Ride blasts into Ames for lecture
October 22, 1998
Former National Aeronautic and Space Administration (NASA) astronaut and first woman in space Sally Ride is coming to Iowa State.
Ride will present a lecture titled “The Future of the U.S. Space Program” on Saturday at 8 p.m. at Stephens Auditorium.
The lecture is free and open to the public. A book-signing will follow the lecture.
Kim Tholen, member of the Society for Women Engineers and senior in mechanical engineering, said Ride will talk about her missions in space, discuss her work on NASA committees and show video footage and slides of her expeditions.
“[The lecture will] be on how she was a pioneer of women, and what she had to overcome to get where she is,” Tholen said.
Ride’s visit to ISU was the result of a written request by the Society for Women Engineers last September.

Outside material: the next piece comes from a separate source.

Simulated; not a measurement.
{"series": "Pairs of a vacancy of Al with a defect on a site of N in wurtzite AlN, at the charge -2", "what_changes": "the partner", "about": "These values are gathered from the members' own records, and the series may have further members that aren't given here. A pair of members is compared in the methods that have both. The methods disagree on it if two put it in opposite orders, each by more than any stated margin, and it's otherwise too close to tell if one is within that margin. Signs are counted likewise. A percentage is null where the mean size is within the margin. Agreement between methods doesn't show that they're right.", "quantities": [{"quantity": "the relaxation volume with the Fermi level tied to the valence band's edge, in Å³", "methods_and_checks": ["Plane-wave PAW DFT, from supercells' stresses, with each method on its own lattice. Against measurements, and as a share of their mean size, HSE06 missed the volumes of 12 dopants in Si, Ge, GaAs and diamond by 20% on average, the pressure shifts of 16 levels in Si, Ge, GaAs and InP by 19%, and the traceless dipoles of 6 defects in Si and diamond by 26%, with every clear sign right. Most of those levels' shifts are largely the band's own. No other host was checked, and so no oxide or nitride."], "members": [{"member": "C on a site of N", "HSE06": 6.4, "DD-r²SCAN": 6.5, "r²SCAN": 6.1}, {"member": "O on a site of N", "HSE06": 3.7, "DD-r²SCAN": 3.5, "r²SCAN": 3.2}, {"member": "a vacancy of N", "HSE06": 1.7, "DD-r²SCAN": 1.7, "r²SCAN": 1.4}], "agreement": {"margin": 0.7, "all methods": {"on_each_member's_sign": {"agree": 3, "disagree": 0}, "on_each_pair's_order": {"agree": 3, "disagree": 0}}, "DD-r²SCAN against HSE06": {"on_each_member's_sign": {"agree": 3, "disagree": 0}, "on_each_pair's_order": {"agree": 3, "disagree": 0}, "mean_difference": -0.0333, "mean_absolute_difference_as_percent_of_the_mean_size": 2.5, "mean_absolute_difference_in_changes_between_members_as_percent_of_their_mean_size": 6.4}, "r²SCAN against HSE06": {"on_each_member's_sign": {"agree": 3, "disagree": 0}, "on_each_pair's_order": {"agree": 3, "disagree": 0}, "mean_difference": -0.367, "mean_absolute_difference_as_percent_of_the_mean_size": 9.3, "mean_absolute_difference_in_changes_between_members_as_percent_of_their_mean_size": 4.3}}}]}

“We’ve worked on it for over a year, and we’re really excited to get such a great speaker and role model for women,” Tholen said. “We’re really honored that she is going to speak at Iowa State.”

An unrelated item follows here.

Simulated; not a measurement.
{"formula": "WNi6Pt5", "space_group": "Immm", "property": "magnetic ground state among collinear orders", "method": {"name": "r²SCAN", "program": "dft", "known_error": "On metals of V to Ni other than oxides and halides in our tests, it told rightly whether a magnet has a net moment or is an antiferromagnet in 82 of 96, made strong magnets' net moments 14% too large on average, and gave moments to 13 of 22 that have no magnetic order. Its competing phases and elements may have used any of our builds. Put on one zero, their energies agreed within 0.13 meV per atom in nine of ten, but about one magnetic run in fifty ended in another state."}, "notes": ["The moments are spins alone, and a site's is that within a sphere whose radius is about 0.4 of its atom's shortest bond.", "A label such as Ni1 counts that element's sites, in the structure's order.", "The values with spin–orbit coupling rest on a further run, with no atom moved and the spins started along c. All the others leave it out.", "Moments that are too large can reverse the polarisation's sign, as they do in iron.", "In our tests r²SCAN made most magnetic metals' net moments too large, a few by over half. A weak moment can be several times too large, and even a large one may not be real."], "caution": "Some of these results are doubtful; see the notes after them.", "structure": {"cell": {"a": 3.809, "b": 7.131, "c": 11.457}, "sites": [["W", "2a", 0, 0, 0], ["Ni", "4h", 0, 0.2526, 0.5], ["Ni", "8l", 0, 0.248, 0.1648], ["Pt", "2d", 0.5, 0, 0.5], ["Pt", "4i", 0, 0, 0.3347], ["Pt", "4j", 0.5, 0, 0.1614]], "relaxed_in": "r²SCAN", "starting_structure": "a calculated one from the Alexandria database"}, "values": {"magnetic_order": "ferromagnetic", "kind_of_order_is_decided_in_this_method": true, "net_moment_μB_per_formula_unit": 2.95, "magnetisation_T": 0.22, "site_moments_μB": {"W": -0.14, "Ni1": 0.39, "Ni2": 0.42, "Pt1": 0.21, "Pt2": 0.24, "Pt3": 0.11}, "spin_polarisation_at_fermi_level_percent": -39, "with_spin_orbit": {"sizes_of_spin_moments_μB": {"Ni": 0.37, "Pt": {"from": 0.1, "to": 0.21}}, "net_spin_moment_μB_per_formula_unit": 2.65}, "without_it_on_the_same_k_points": {"sizes_of_spin_moments_μB": {"Ni": 0.4, "Pt": {"from": 0.11, "to": 0.24}}, "net_spin_moment_μB_per_formula_unit": 2.91}, "list_of_orders": [{"order": "parallel spins", "energy_meV_per_magnetic_atom": 0}, {"order": "spins opposed in all of the Ni1–Ni2 pairs at 2.68 Å and all of the Ni1–Ni1 pairs at 6.04 Å (0.3 μB on Ni and no moment on Pt)", "energy_meV_per_magnetic_atom": 7.3}, {"order": "no moments", "energy_meV_per_magnetic_atom": 10.3}]}, "ground_state": {"method": "r²SCAN", "program": "dft", "energy_above_hull_meV_per_atom": 48}, "notes_on_the_results": {"notes": ["By their coarse meshes of k-points, the list's energies can be several meV off.", "The polarisation is averaged over about 0.1 eV, and is negative since it favours the minority spin.", "DFT often gives a metal weak moments that the real one lacks, so this one's may not be real.", "This is the lowest state found from 15 collinear starts. The list's distances and energies, per magnetic atom, are from rougher runs with fewer k-points, on the structure relaxed from parallel spins. With the two compared states relaxed and with the full k-points, the best other state (spins opposed in all of the Ni1–Ni1 pairs at 6.04 Å) lies 6.8 meV per magnetic atom higher. The atoms that count as magnetic here are all of the Ni and 3/5 of the Pt."]}}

Ride also will participate in a program targeted for children called Shoot for the Stars from 2 to 5:30 p.m. on Saturday.

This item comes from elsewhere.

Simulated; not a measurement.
{"formula": "Ca2ZnGe2", "space_group": "C2/m", "property": "electric field gradients and quadrupole couplings", "method": {"name": "r²SCAN", "program": "dft", "known_error": "In our tests on 74 crystals, 83 quadrupole couplings of various elements lay typically 10% from the measured ones, and within 25% four times in five, though small ones can be far off."}, "notes": ["The gradients are for atoms at rest. Vzz is the tensor's principal value of largest size. A coupling is the size of eQVzz/h, for the isotope's tabulated quadrupole moment Q (Stone, IAEA, INDC(NDS)-0833, 2021). A site's number counts its element's sites in the structure's order."], "caution": "Some of these results are doubtful; see the notes after them.", "structure": {"cell": {"a": 10.642, "b": 4.497, "c": 10.55, "beta": 118.88}, "sites": [["Ca", "4i", 0.0106, 0, 0.3294], ["Ca", "4i", 0.1836, 0, 0.1033], ["Zn", "4i", 0.2797, 0, 0.6472], ["Ge", "4i", 0.3614, 0, 0.4423], ["Ge", "4i", 0.4829, 0, 0.115]], "relaxed_in": "r²SCAN", "starting_structure": "a calculated one from the Alexandria database"}, "values": {"sites": {"Ca1": {"Vzz_1e21_V_per_m2": 2.12, "asymmetry": 0.08, "isotope": "43Ca", "quadrupole_coupling_size_MHz": 2.1, "highest_NQR_line_MHz": 0.449}, "Ca2": {"Vzz_1e21_V_per_m2": 0.85, "asymmetry": 0.59, "isotope": "43Ca", "quadrupole_coupling_size_MHz": 0.841, "highest_NQR_line_MHz": 0.174}, "Zn": {"Vzz_1e21_V_per_m2": -2.22, "asymmetry": 0.07, "Vzz_axis": "towards a neighbouring Ge", "isotope": "67Zn", "quadrupole_coupling_size_MHz": 6.55, "highest_NQR_line_MHz": 1.96}, "Ge1": {"Vzz_1e21_V_per_m2": 8.58, "asymmetry": 0.56, "isotope": "73Ge", "quadrupole_coupling_size_MHz": 40.6, "highest_NQR_line_MHz": 6.6}, "Ge2": {"Vzz_1e21_V_per_m2": 11.3, "asymmetry": 0.93, "isotope": "73Ge", "quadrupole_coupling_size_MHz": 53.4, "highest_NQR_line_MHz": 8.25}}}, "ground_state": {"method": "r²SCAN", "program": "dft", "energy_above_hull_meV_per_atom": 41, "magnetic_order": "none"}, "notes_on_the_results": {"notes": ["At Ca1, Ca2, Ge1 and Ge2, a coarser mesh of k-points may change the gradient by up to a quarter, or by 0.04 × 10²¹ V/m² where it is small.", "Where the asymmetry is near 1, Vzz's sign and axis say little."]}, "run_times": {"this_property": ["r²SCAN single point with electric field gradients, 2 runs (10 atoms): 23 s (960 k-points) and 41 s (2,160 k-points) on 16 vCPUs (AMD EPYC)."]}}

Tholen said the program will include hands-on activities to “get kids introduced to engineering.”
“Everyone is very excited about her coming,” said Pat Miller, director of the Lectures Program. “There is strong interest in science on campus, and who better to have speak than Sally Ride?”
Ride, who is originally from Los Angeles, has been on two missions of the Challenger space shuttle. During those missions in 1983 and 1984, the crew deployed satellites and conducted research.
After being assigned a space mission that was canceled due to the 1986 Challenger explosion, Ride worked on part of the Presidential Commission and investigated the accident for six months.
She was then assigned to NASA headquarters in Washington, D.C., where she created NASA’s Office of Exploration.
Ride also is a member of the President’s Committee of Advisers on Science and Technology and the author of several books, including “An Adventure to the Edge of the Solar System,” “The Third Planet: Exploring the Earth from Space” and a children’s book titled “To Space and Back.”
She is currently a physics professor at the University of California, San Diego.